Once a line is found to contain "another", copy it out of the listing.

» EXERCISE MATERIALS:
-- -- --

Compound & Space group & Method & Result \\
\hline
CoFe(PO$_4$)F & #9 & r2SCAN+U shifted to the HSE06 gap & refractive index n at 11° from [100] (λ = 589 nm) 1.72; refractive index at 589 nm for light polarized along b 1.73; 589 nm refractive index for polarization 18° off the c-axis 1.74 \\
PtCu$_4$Au & #47 & r²SCAN & electronic density of states at the Fermi level N(E$_F$) 0.29 per eV per atom \\
Ag3VSe4 & Pmn21 & r2SCAN+rVV10 & electron effective mass along [001] 1.5 m_e; m$_e$* along b 2.8 m_e; m$_e$* along a 3.5 m_e \\
Mg4NiAg3 & P4/mmm & r²SCAN & ε$_2$ at 0.5 eV excluding the intraband (Drude) term 61; ε$_2$ at 0.75 eV excluding the intraband (Drude) term 27; ε$_2$ at 1 eV excluding the intraband (Drude) term 13; ε$_2$ at 1.25 eV excluding the intraband (Drude) term 9.7; ε$_2$ at 1.5 eV excluding the intraband (Drude) term 11; ε$_2$ at 2 eV excluding the intraband (Drude) term 16 \\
{"formula": "lanthanum palladium germanide (LaPd2Ge2)", "sg": "I4/mmm", "case": "-4.5% uniaxial deformation along [001]", "xc": "DFT-r2SCAN", "volume [Å³/atom]": 19}
{"formula": "cadmium indium oxide (CdIn2O4)", "sg": "Imma", "case": "+1.5% isotropic strain within the (001) plane", "xc": "MACE-MPA-0 (machine-learned potential)", "volume [Å³/atom]": 15, "experiment": "unstrained CdIn2O4 (Fd-3m): volume = 13.75 Å³/atom (diffraction)"}
{"formula": "rock-salt barium sulphide", "xc": "AM05", "volume [Å³/atom]": 32, "experiment": "volume = 32.58 Å³/atom (diffraction)"}
{"formula": "Li2NbAsO6", "sg": "R3", "case": "+3% uniaxial strain along [0001]", "xc": "DFT-PBEsol", "volume [Å³/atom]": 11}
{"formula": "AgHgAsTe3", "sg": "Cc", "xc": "r²SCAN+D3(BJ)", "volume [Å³/atom]": 29}
{"formula": "Ga4Al4As7Sb", "sg": "Pm", "xc": "DFT-PBEsol", "volume [Å³/atom]": 23}
{"formula": "Au-Hg-Pb compound AuHgPb8", "sg": "C222", "xc": "DFT-PBE", "volume [Å³/atom]": 31}
{"formula": "W2S3Se", "sg": "P3m1", "case": "+1.2% biaxial strain in the (0001) plane", "xc": "GFN1-xTB (tight binding)", "volume [Å³/atom]": 18}
{"formula": "strontium vanadium platinum oxide (Sr8VPt3O16)", "sg": "I-4", "xc": "PBE+U", "volume [Å³/atom]": 14}
{"formula": "Sc3RuC4", "sg": "Immm", "xc": "DFT (LDA)", "volume [Å³/atom]": 11, "experiment": "volume = 11.51 Å³/atom (293 K, diffraction)"}
{"formula": "corundum-type chromic oxide", "xc": "DFT-PBEsol", "volume [Å³/atom]": 9, "experiment": "volume = 9.62 Å³/atom (diffraction)"}
{"formula": "PbSi3C", "sg": "C2/m", "case": "P = 2 GPa", "xc": "rev-vdW-DF2", "volume [Å³/atom]": 18}
{"formula": "WRuN", "sg": "P4/nmm", "xc": "DFT-PBEsol", "volume [Å³/atom]": 11}
{"formula": "chromium iron silicide (CrFe12Si3)", "sg": "Pm-3m", "xc": "DFT-PBE", "volume [Å³/atom]": 11}
{"formula": "hafnium vanadium carbide (Hf3V3C4)", "sg": "P3m1", "xc": "DFT-PBEsol", "volume [Å³/atom]": 13}
{"formula": "CsCl-type MgPd", "xc": "EAM (force field)", "volume [Å³/atom]": 18, "experiment": "volume = 15.78 Å³/atom (diffraction)"}
{"formula": "Tl3NSe3", "sg": "R3m", "xc": "DFT-PBE", "volume [Å³/atom]": 28}
{"formula": "LiAgCO3", "sg": "Pm", "xc": "DFT-PBE", "volume [Å³/atom]": 13}
{"formula": "BaCaZr2O6", "sg": "Amm2", "xc": "DFT-PBEsol", "volume [Å³/atom]": 14}
{"formula": "CdZnSSe", "sg": "P3m1", "case": "+0.5% isotropic strain within the (0001) plane", "xc": "PET-OMat-S (machine-learned potential)", "volume [Å³/atom]": 25}
{"formula": "Ti4Al2CN", "sg": "P-3m1", "xc": "PET-OMat-S (machine-learned potential)", "volume [Å³/atom]": 14}
{"formula": "indium gallium phosphide (In2GaP3)", "sg": "Imm2", "case": "-0.75% uniaxial deformation along [100]", "xc": "PBE+D3", "volume [Å³/atom]": 24}
{"formula": "Pb2ZrTiO6", "sg": "P4/mmm", "case": "at 1.5 GPa", "xc": "DFT-PBEsol", "volume [Å³/atom]": 13}
{"formula": "tetradymite-type Sb2SeTe2", "sg": "R-3m", "case": "+2.25% biaxial strain in the (0001) plane", "xc": "rev-vdW-DF2", "volume [Å³/atom]": 33, "experiment": "unstrained Sb2SeTe2 (R-3m): volume = 30.32 Å³/atom (302 K, diffraction)"}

Calculated properties

crystal  space group  system  measured  functional  remark  result
tetragonal Al2 As3 Ga1  I-4m2  (100) face, 4.0 Å film  -  PBE  doubtful: it includes the strain energy of another functional's geometry  surface energy 0.53 J/m²
In2SeS  P-3m1  sheet, 3 layers  -  HSE06@PBE  -  computed Eg (direct) 1.611 eV
tetragonal Ba2 Hf1 O6 Zr1  P4/mmm  F dopant on an O site (next to 2 Zr), 1 in 18  -  PBEsol  -  computed largest Eg near the Fermi energy 3.225 eV; computed energy separation between the highest filled and lowest empty states 0.000 eV
WMo3  R-3m  (0001) surface, 5.5 Å film  -  PBEsol  -  density of states N(E) averaged over approximately EF ± 0.2 eV 1.109 states/eV per atom
CoFe  Cmmm  (100) surface, 9.7 Å film  -  PBE  -  E_vac − EF 3.41 eV
monoclinic Al1 Ga4 In3 N8  Pm  -  -  HSE06  -  computed largest Eg near the Fermi energy 1.906 eV; computed energy separation between the highest filled and lowest empty states 1.906 eV
rhombohedral C1 Mo1 N1 Nb1  R3m  W dopant on a Mo site, 1 in 7  -  PBE  -  lattice parameter a 3.145 angstrom; cell parameter along the c axis 15.26 angstrom; doped-site bond distance d_avg, averaged over the 3 nearest neighbours 2.096 angstrom; ΔV/V (per-atom volumes) 0.064 %
monoclinic Nb1 S2 Se2 Sn1  Pm  sheet, 1 layer  -  MACE-MPA-0 (machine-learned potential)  doubtful: it includes the strain energy of another functional's geometry  enthalpy of formation -0.58 eV per atom
trigonal ordered Mg0.25Zn0.75O  P3m1  -  -  r2SCAN+rVV10  -  average volume per atom 11.7 Å³ per atom
Hf2GeSiO8  I-4m2  neutral O vacancy (next to 1 Ge), 36-atom cell  -  PBEsol  -  computed largest Eg near the Fermi energy 3.617 eV; computed energy separation between the highest filled and lowest empty states 3.617 eV
galena (lead sulphide)  Fm-3m  (001) face, 14.7 Å film  -  LAK  doubtful: it includes the strain energy of another functional's geometry  surface energy 0.23 J/m²
GaAlN2  P4/mmm  (110) surface, 16.6 Å film  -  optB88-vdW  -  CBM depth below vacuum 3.80 eV
2H-tin(IV) sulfide  -  -  band gap = 2.2 eV (CdI2 type, berndtite)  r2SCAN+rVV10  -  computed E_gap 1.52 eV
orthorhombic As1 Nb1 P1 Ta1  Imm2  (100) face, 8.4 Å film  -  PBE  -  E_vac − EF 4.70 eV
elemental silicon  -  -  a = 5.4 Å (approximate, rounded value), density = 2.33 g/cm³ (bulk)  PBE  -  lattice parameter a 5.468 angstrom; theoretical density 2.282 g/cm3; average nearest-neighbour interatomic distance 2.368 angstrom; average bond length from Si to its 4 closest atoms 2.368 angstrom
InAlN2  P3m1  -  -  PBEsol  -  enthalpy of formation -0.66 eV per atom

-- -- --

» TASK RESULT:
tetragonal Al2 As3 Ga1  I-4m2  (100) face, 4.0 Å film  -  PBE  doubtful: it includes the strain energy of another functional's geometry  surface energy 0.53 J/m²
monoclinic Nb1 S2 Se2 Sn1  Pm  sheet, 1 layer  -  MACE-MPA-0 (machine-learned potential)  doubtful: it includes the strain energy of another functional's geometry  enthalpy of formation -0.58 eV per atom
galena (lead sulphide)  Fm-3m  (001) face, 14.7 Å film  -  LAK  doubtful: it includes the strain energy of another functional's geometry  surface energy 0.23 J/m²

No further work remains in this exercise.